Makkah Clock Tower already holds several world records. It is the tallest clock tower in the world and has the world's largest clock face.
The structure has the second largest floor area of any structure in the world with 1,500,000 m2 (16,150,000 sq ft) of floorspace, surpassed only by New Century Global Centre in Chengdu, China, which has a floor area of 1,700,000 m2 (18,300,000 sq ft). Measuring the height of a building would seem to be a simple thing, but in the case of the new World Trade Center tower it is complicated by the 408-foot (124.36-meter)-tall needle atop the skyscraper's roof.

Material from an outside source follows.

bonds, cross-links and reactions of a molecule's leftover ligands are left out, and only a few sorts of loss were searched.", "the_inhibitor's_fate": {"W(110)": {"r²SCAN+rVV10": ["thins or decomposes", "thins or decomposes", "thins or decomposes"], "rev-vdW-DF2": ["thins or decomposes", "thins or decomposes", "thins or decomposes"], "optB88-vdW": ["thins or decomposes", "thins or decomposes", "thins or decomposes"]}, "SiO₂": {"r²SCAN+rVV10": ["reacts too slowly to stay", "reacts too slowly to stay", "reacts too slowly to stay"], "rev-vdW-DF2": ["reacts too slowly to stay", "reacts too slowly to stay", "reacts too slowly to stay"], "optB88-vdW": ["reacts too slowly to stay", "reacts too slowly to stay", "reacts too slowly to stay"], "HSE06-D3(BJ)": ["reacts too slowly to stay", "reacts too slowly to stay", "reacts too slowly to stay"], "ωB97M-V": ["reacts too slowly to stay", "reacts too slowly to stay", "reacts too slowly to stay"]}}, "log10_of_the_precursor's_uptake_on_W(110)_over_that_on_SiO₂": {"without the inhibitor": {"r²SCAN+rVV10": [0.0, 0.0, 0.0], "rev-vdW-DF2": [0.0, 0.0, 0.2], "optB88-vdW": [0.0, 0.0, 0.0], "spread": [0.0, 0.0, 0.2]}}, "at_250_C": {"the inhibitor": "By r²SCAN+rVV10, on W(110) the inhibitor thins or decomposes, and on SiO₂ it reacts too slowly to stay. On W(110) heat removes a better-held molecule of the layer in about 10^-6 s (C₄H₉* → C₄H₈ + H*, +1.3 eV). What that leaves can differ from the calculated gap. On W(110) H₂O removes a better-held molecule of the layer in about 10^2 s (C₄H₉* + H₂O → C₄H₁₀ + OH*, -0.5 eV), which may only thin it, as it's crowded. What that leaves can differ from the calculated gap. On W(110) the layer is of what a lone molecule went on to become (BuSH → C₄H₉* + S* + ½ H₂) after scission of its C–S bond, which might not happen in a crowd. On W(110) the layer's form comes from scission of its C–S bond, but a lone molecule mostly reacts by scission of its S–H bond, from which no way to that form was calculated.", "without the inhibitor": "By r²SCAN+rVV10, on W(110) the precursor binds by 4.0 eV and stays, and is assumed to be taken up at every collision, which is an upper limit, as any barrier on its way in is left out. On SiO₂ the precursor is taken up by reacting (O–H* + Hf(OiPr)₄ → O–Hf(OiPr)₃* + iPrOH), at about 10^4 s⁻¹. Its calculated uptake is within tenfold on the two by all 3 methods. It's over 1 s⁻¹ on both by all 3 methods."}}, "run_times": {"about": "Measured hours of all the calculations that this pair draws on, most of which other records share. A card is a GPU.", "programs": ["dft", "dft", "PET-MAD-S 1.6.0", "simple-dftd3 1.7"], "r²SCAN+rVV10": {"core_hours": 2714.52}, "rev-vdW-DF2": {"core_hours": 173.55}, "optB88-vdW": {"core_hours": 196.66}, "HSE06-D3(BJ)": {"core_hours": 0.25, "card_hours": 0.12}, "ωB97M-V": {"core_hours": 0.77, "card_hours": 0.22}, "searches, and other runs": {"core_hours": 481.55, "card_hours": 0.27}}}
Ru 0.17 -0.07 -7.42; Ti 5.64 -4.77 1.25; Ti 3.95 1.95 6.11; Ti 2.29 -3.80 6.12; Ru -5.27 -1.64 -5.25; Ru -1.19 5.40 -5.24; Ti -0.62 -4.53 6.13; Ru -5.25 4.63 -3.15; Ru -6.61 2.31 -3.17; Ti -3.96 2.69 6.11; Ru -2.53 -0.09 -7.40; N 2.70 0.78 7.31; Ru -1.18 2.27 -7.41; N 1.88 -2.08 7.35; Ru -1.17 -2.42 -7.40; Ru 1.52 2.28 -7.41; N 0.59 2.92 7.32; Ru 2.85 -0.06 -7.40; Ru 1.52 -2.41 -7.41; N -1.02 -2.88 7.35; Ru 6.88 -3.92 -0.96; N -2.33 2.21 7.30; N -3.15 -0.69 7.31; Ru -5.25 3.07 -5.27; N -5.61 3.16 4.85; N 6.47 -1.89 4.87; Ru -3.89 5.41 -5.24; Ru -6.62 0.72 -5.25; Ti 6.89 -3.58 3.64; Ti 6.04 -0.20 6.11; Ti 5.21 -3.08 6.11; Ti 1.43 -0.33 8.48; Ru -3.87 2.27 -7.39; Ti -0.68 1.74 8.50; Ti -1.54 -1.23 8.48; Ru -3.89 -2.42 -7.41; Ru 0.17 4.62 -7.41; N 5.62 -4.77 4.88; N 4.80 -1.38 7.30; Ru 4.22 -2.41 -7.41; N 3.54 3.62 7.30; N 1.05 -5.01 7.31; Ru -5.25 -0.08 -7.38; Ru -2.53 4.62 -7.41; Ti 2.26 2.48 8.51; Ti 0.72 -3.35 8.48; Ti -3.58 1.00 8.46; N 5.61 1.48 7.28; N 3.96 -4.26 7.32; Ti 4.37 0.31 8.46; Ti 3.57 -2.57 8.50; Ru -1.19 0.69 -9.51; Ru 1.51 0.72 -9.52; Ru 0.18 -1.63 -9.54; Ru -7.97 4.65 -3.12; Ru -2.51 -1.66 -9.52; Ru 0.18 3.05 -9.53; Ru -6.61 5.41 -5.23; Ru -7.97 3.08 -5.24; Ru 2.88 -1.61 -9.52; Ru -6.59 2.28 -7.38; Ru -5.22 4.63 -7.40; Ru -3.88 0.68 -9.47; Ru -2.51 3.04 -9.50; Ti 2.74 -5.48 8.51; Ti -5.60 3.14 8.46; N 8.54 -4.06 4.88; N 6.87 -3.59 7.32; Ru 0.31 1.45 10.72; Ti 6.42 -1.92 8.51; Ti 7.28 -5.26 6.11; Ru -1.11 -0.81 10.82; Ru -5.24 -1.64 -9.50; Ru 1.57 -0.92 10.82; Ru -1.17 5.40 -9.53; Ru -2.48 1.47 10.71; Ru 2.97 1.44 10.72; Ru -5.20 3.06 -9.47; Ti 5.61 -4.76 8.49; Ru 0.14 -3.19 10.82; Ru 4.24 -0.88 10.71; Ru 2.83 -3.28 10.72; Ru -6.60 0.72 -9.47; Ru -3.85 5.41 -9.52; Ru -7.93 4.62 -7.41; Ru -9.32 5.40 -5.24; Ru 1.49 -5.58 10.72; Ru 5.61 1.48 10.72; Ru 5.56 -3.20 10.69; Ti 8.53 -4.09 8.50; Ru -7.92 3.06 -9.50; Ru -6.55 5.39 -9.52; Ru 4.28 -5.58 10.69; Ru 6.97 -0.79 10.72; Ru 8.29 -3.09 10.72; Ru 6.98 -5.50 10.69; Ru -9.27 5.38 -9.53; Ru 9.66 -5.52 10.71"}, "run_times": ["relaxations with the learned potential PET-MAD, which propose the guest's sites, 3 runs (96 to 187 atoms): 93 to 480 s each on 16 vCPUs (AMD EPYC).", "r²SCAN relaxation, 4 runs (96 to 187 atoms): 80 to 395 s each on 8 vCPUs (AMD EPYC, Intel Xeon).", "r²SCAN single point, with a search for lower electronic states, in the DFT code, 3 runs (96 to 97 atoms): 664 to 714 s each on 8 vCPUs (AMD EPYC).", "PBEsol stresses of the perfect crystal, for its lattice, in the DFT code (2 atoms): 13 s on 16 vCPUs (AMD EPYC).", "PBEsol single point, with a search for lower electronic states, in the DFT code, 2 runs (96 to 97 atoms): 567 to 578 s each on 8 vCPUs (AMD EPYC, Intel Xeon).", "RPBE stresses of the perfect crystal, for its lattice, in the DFT code (2 atoms): 13 s on 16 vCPUs (AMD EPYC).", "RPBE single point, with a search for lower electronic states, in the DFT code, 2 runs (96 to 97 atoms): 588 to 767 s each on 8 vCPUs (AMD EPYC, Intel Xeon).", "r²SCAN relaxation, 14 runs (187 to 188 atoms): 13 to 51 s each on one H200.", "r²SCAN single point, with a search for lower electronic states, in the DFT code, 9 runs (187 to 188 atoms): 73 to 123 s each on one H200.", "r²SCAN single point, with a search for lower electronic states, in the DFT code (188 atoms): 2,222 s on 16 vCPUs (AMD EPYC).", "PBEsol single point, with a search for lower electronic states, in the DFT code, 4 runs (187 to 188 atoms): 42 to 104 s each on one H200.", "RPBE single point, with a search for lower electronic states, in the DFT code, 3 runs (188 atoms): 41 to 120 s each on one H200.", "RPBE single point, with a search for lower electronic states, in the DFT code, 2 runs (187 atoms): 42 to 76 s each on one H100.", "r²SCAN relaxation: 686 s on 16 vCPUs (AMD EPYC).", "PBEsol single point, with a search for lower electronic states, in the DFT code (187 atoms): 51 s on one H100."]}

The Council's verdict rested on a conclusion that the needle should be counted as part of the building's total height. Without it, the tower would be just 1,368 feet (416.97 meters) tall, the same height as the original World Trade Center. That would make it smaller than not only the Willis Tower, but also a 1,397-foot (425.81-meter) apartment building being built a short subway ride away near Central Park.
Speaking at his office in New York, council chairman Timothy Johnson, an architect at the global design firm NBBJ, said the decision by the 25-member height committee had more "tense moments" than usual, given the skyscraper's importance as a patriotic symbol.
"I was here on 9/11. I saw the buildings come down," he said. Over the past few months, the Council had hinted that it might be open to changing its standards for measuring ultra-tall buildings, given a trend toward developers adding "vanity height" to towers with huge, decorative spires.